This year’s climate COP is taking place in Belém, at the heart of the Amazon rainforest – one of the planet’s green lungs and a long-standing symbol of the climate fight. But the world needs to look beyond the forest, to the part of the planet that’s blue.
The destruction of the rainforest happens in plain sight. But bottom trawling – a practice in which heavy fishing nets are dragged across the ocean floor, dredging up carbon that’s long been stored in the seabed – is a kind of deforestation beneath the waves. Bottom trawling is invisible to us on land, but it has devastating effects on the climate and ecosystems. COP30 in Belém is the moment to finally take a stand against the practice.
Over the last two years, science has revealed the scale of the problem. Recent research found that between 55% and 60% of all trawling-induced carbon dioxide makes it into the atmosphere over seven to nine years. That means that, every year, bottom trawling releases 370 million metric tons of carbon dioxide into the atmosphere. That’s about as much as the entire United Kingdom emits annually, and double the annual emissions from fuel combustion of the entire global fishing fleet of about 4 million vessels.
And the damage isn’t just to the atmosphere. Between 40% and 45% of the carbon dioxide that bottom trawling dislodges from the seabed remains in the ocean, where it turns the water more acidic – harming marine plants and animals where the bottom trawling took place.
Economically, the picture is no better. Bottom trawling largely survives on public money. Despite the minimal returns, governments across Europe subsidise bottom trawling to the tune of €1.3 billion every year, a figure that is nearly equivalent to the value of the jobs the industry creates.

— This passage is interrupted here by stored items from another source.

First-principles data

Cd2SnGeP4 (I-4), substitutional vanadium impurity at the tin site
functional: r2SCAN with HSE06 band edges
transition level above valence band (+1/0): 0.10 eV
transition level below conduction band (+1/0): 1.30 eV
transition level above valence band (0/-1): 0.72 eV
transition level below conduction band (0/-1): 0.68 eV

chalcopyrite CdSnAs2, point defect O(As)
functional: r2SCAN+rVV10 with HSE06 band edges
transition level above valence band (+1/0): 0.27 eV
transition level below conduction band (+1/0): 0.00 eV

NaY(PO4)F (C2/m), point defect Cr(Y)
functional: HSE06 hybrid DFT
remark: further charges may be stable
transition level above valence band (+1/0): 0.55 eV
transition level below conduction band (+1/0): 6.97 eV
transition level above valence band (0/-1): 3.58 eV
transition level below conduction band (0/-1): 3.94 eV
transition level above valence band (-1/-2): 6.87 eV
transition level below conduction band (-1/-2): 0.65 eV

Na2Mg2NiH6 (Pnma), Na vacancy, site 4c at 0.33 0.25 0.56
functional: r2SCAN with HSE06 band edges
transition level above valence band (0/-1): 0.10 eV
transition level below conduction band (0/-1): 2.50 eV

TlHCO2 (Pnna), point defect Pb(Tl)
functional: r2SCAN with HSE06 band edges
transition level above valence band (+1/0): 3.39 eV
transition level below conduction band (+1/0): 1.02 eV
transition level above valence band (0/-1): 3.60 eV
transition level below conduction band (0/-1): 0.81 eV

C8H13CdCl2N5O4 (P-1), point defect V(Cl), crystallographic site 2i, (x, y, z) = (0.49, 0.65, 0.1)
functional: HSE06 hybrid DFT
transition level above valence band (+1/-1): 3.04 eV
transition level below conduction band (+1/-1): 1.41 eV

CrO3 (chromium oxide) (Ama2), point defect Cl(O), on the 4b lattice site at 0.25, 0.28, 0.13
functional: r2SCAN+rVV10 with HSE06 band edges
transition level above valence band (+1/0): 1.72 eV
transition level below conduction band (+1/0): 1.69 eV

CuZn2GaS4 (copper zinc gallium sulfide) (I-42m), point defect V(S)
functional: r2SCAN with HSE06 band edges
transition level above valence band (+2/0): 0.75 eV
transition level below conduction band (+2/0): 1.88 eV
transition level above valence band (0/-1): 2.05 eV
transition level below conduction band (0/-1): 0.58 eV
transition level above valence band (-1/-2): 2.48 eV
transition level below conduction band (-1/-2): 0.15 eV

Ac3Si2S8I (C2/c), point defect V(Si)
functional: r2SCAN+rVV10 with HSE06 band edges
remark: further charges may be stable
transition level above valence band (+4/+2): 0.05 eV
transition level below conduction band (+4/+2): 3.96 eV
transition level above valence band (+2/0): 1.48 eV
transition level below conduction band (+2/0): 2.52 eV
transition level above valence band (0/-2): 1.86 eV
transition level below conduction band (0/-2): 2.15 eV

half-Heusler ScNiSb, point defect H(i)
functional: r2SCAN with HSE06 band edges
remark: further charges may be stable
transition level above valence band (+1/-1): 0.33 eV
transition level below conduction band (+1/-1): 0.06 eV

2H-MoS2 (P63/mmc), Y on Mo's site
functional: DD-RSH-CAM
remark: further charges may be stable
transition level above valence band (0/-1): 0.14 eV
transition level below conduction band (0/-1): 1.34 eV

MgSeO4 (Pnma), point defect N(O), 4c site (0.12, 0.25, 0.79)
functional: HSE06 hybrid DFT
transition level above valence band (+3/+2): 1.43 eV
transition level below conduction band (+3/+2): 4.19 eV
transition level above valence band (0/-1): 2.66 eV
transition level below conduction band (0/-1): 2.97 eV

ordered MgSe0.8S0.2 (Immm), point defect N(Se), crystallographic position 4j, x/a = 0.5, y/b = 0, z/c = 0.3
functional: HSE06 hybrid DFT
remark: further charges may be stable
transition level above valence band (0/-1): 0.03 eV
transition level below conduction band (0/-1): 2.67 eV

C (Fd-3m), point defect N(C)
functional: HSE06 hybrid DFT
transition level above valence band (+1/0): 3.48 eV
transition level below conduction band (+1/0): 1.82 eV
transition level above valence band (0/-1): 4.59 eV
transition level below conduction band (0/-1): 0.72 eV
experiment: C (diamond, Fd-3m): defect level below the conduction band 1.57 eV (for N, donor, substitutional), defect level below the conduction band 1.7 eV (for N, donor)

Si2N2O (Cmc2_1), point defect B(Si)
functional: HSE06 hybrid DFT
transition level above valence band (+1/0): 0.27 eV
transition level below conduction band (+1/0): 6.33 eV
transition level above valence band (0/-1): 1.09 eV
transition level below conduction band (0/-1): 5.52 eV

BaAgAs (barium silver arsenide) (P6_3/mmc), point defect Se(As)
functional: r2SCAN+rVV10 with HSE06 band edges
transition level above valence band (+1/0): 0.69 eV
transition level below conduction band (+1/0): 0.00 eV

SrBi2O6 (strontium bismuth oxide) (P-31m), point defect Li(Sr)
functional: DD-RSH-CAM
transition level above valence band (+3/0): 2.33 eV
transition level below conduction band (+3/0): 1.74 eV
transition level above valence band (0/-1): 2.67 eV
transition level below conduction band (0/-1): 1.40 eV

orthorhombic CaSiN2, point defect S(N), 8c site (0.15, 0.72, 0.04)
functional: r2SCAN with HSE06 band edges
transition level above valence band (+1/-1): 3.97 eV
transition level below conduction band (+1/-1): 0.78 eV

YBS3O12 (C2/c), point defect Cl(O), frac. coords [0.15, 0.15, 0.32], Wyckoff symbol 8f
functional: HSE06 hybrid DFT
transition level above valence band (+1/-1): 3.50 eV
transition level below conduction band (+1/-1): 4.06 eV

ordered ZnSe0.75S0.25 (R3m), point defect Al(Zn), 3a (0, 0, 0)
functional: HSE06 hybrid DFT
transition level above valence band (+1/0): 2.45 eV
transition level below conduction band (+1/0): 0.03 eV

SrCrO4 (strontium chromium oxide) (I4_1/a), point defect As(Cr)
functional: HSE06 hybrid DFT
transition level above valence band (0/-1): 1.06 eV
transition level below conduction band (0/-1): 2.79 eV

Ga2SiSe (I-42d), Se on Ga's site
functional: HSE06 hybrid DFT
transition level above valence band (+1/0): 0.18 eV
transition level below conduction band (+1/0): 1.57 eV
transition level above valence band (0/-1): 0.51 eV
transition level below conduction band (0/-1): 1.25 eV

Mg2HgTe3 (magnesium mercury telluride) (Cc), point defect H(i)
functional: DD-RSH-CAM
transition level above valence band (+1/-1): 1.51 eV
transition level below conduction band (+1/-1): 1.05 eV

ordered AgTe0.5S1.5 (Cc), point defect S(i)
functional: DD-RSH-CAM
transition level above valence band (+1/0): 0.78 eV
transition level below conduction band (+1/0): 1.80 eV
transition level above valence band (0/-1): 1.93 eV
transition level below conduction band (0/-1): 0.65 eV
transition level above valence band (-1/-2): 2.44 eV
transition level below conduction band (-1/-2): 0.15 eV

But bottom trawling is still a regular fishing practice – even in areas that are meant to be protected. A recent investigation by the conservation group Oceana found that, in 2024, more than 100 bottom trawling vessels spent some 17,000 hours fishing in six French “marine nature parks.” That’s equivalent to one vessel trawling nonstop, night and day, for nearly two years straight. Across Europe, more than 11% of marine areas are designated for protection, but only 2% actually have management plans in place. The rest remains vulnerable to trawling.
Public awareness about bottom trawling is finally catching up, galvanised by new research, reports, and powerful imagery. Earlier this year, a David Attenborough documentary, Ocean, revealed the horrors of bottom trawling on screen for the first time.
The footage is shocking, but despite the science and reporting, countries still don’t account for bottom trawling’s significant carbon emissions in their climate action plans. And that’s where we need to see change at COP30.
We’ve had promises and declarations. Now we need to follow through. Tackling the carbon emissions of bottom trawling is a fast and effective way to forestall climate change while protecting our precious marine ecosystems. If we act now, the benefits will be immediate. If we delay, the carbon emissions of today’s bottom trawling will continue to leak into the atmosphere for another decade at least.
Ahead of COP30, the world is already celebrating new and recent steps to protect more of our ocean, having recently ratified the High Seas Treaty that will allow for the establishment of marine reserves beyond national borders from early 2026. However, these celebrations must not be premature: Nations will still need to prioritise protection within their own waters and ensure that harmful activities like bottom trawling are banned. This will ensure that all of our marine protected areas are actual sanctuaries for marine life – not unregulated “paper parks.”
COP30 is our chance to make that commitment. The ocean has long been our climate’s quiet ally. It’s time we stood up for it in return.
Enric Sala is the founder of National Geographic Pristine Seas, which has helped establish 31 marine protected areas worldwide, covering more than 6.9 million square kilometres of ocean.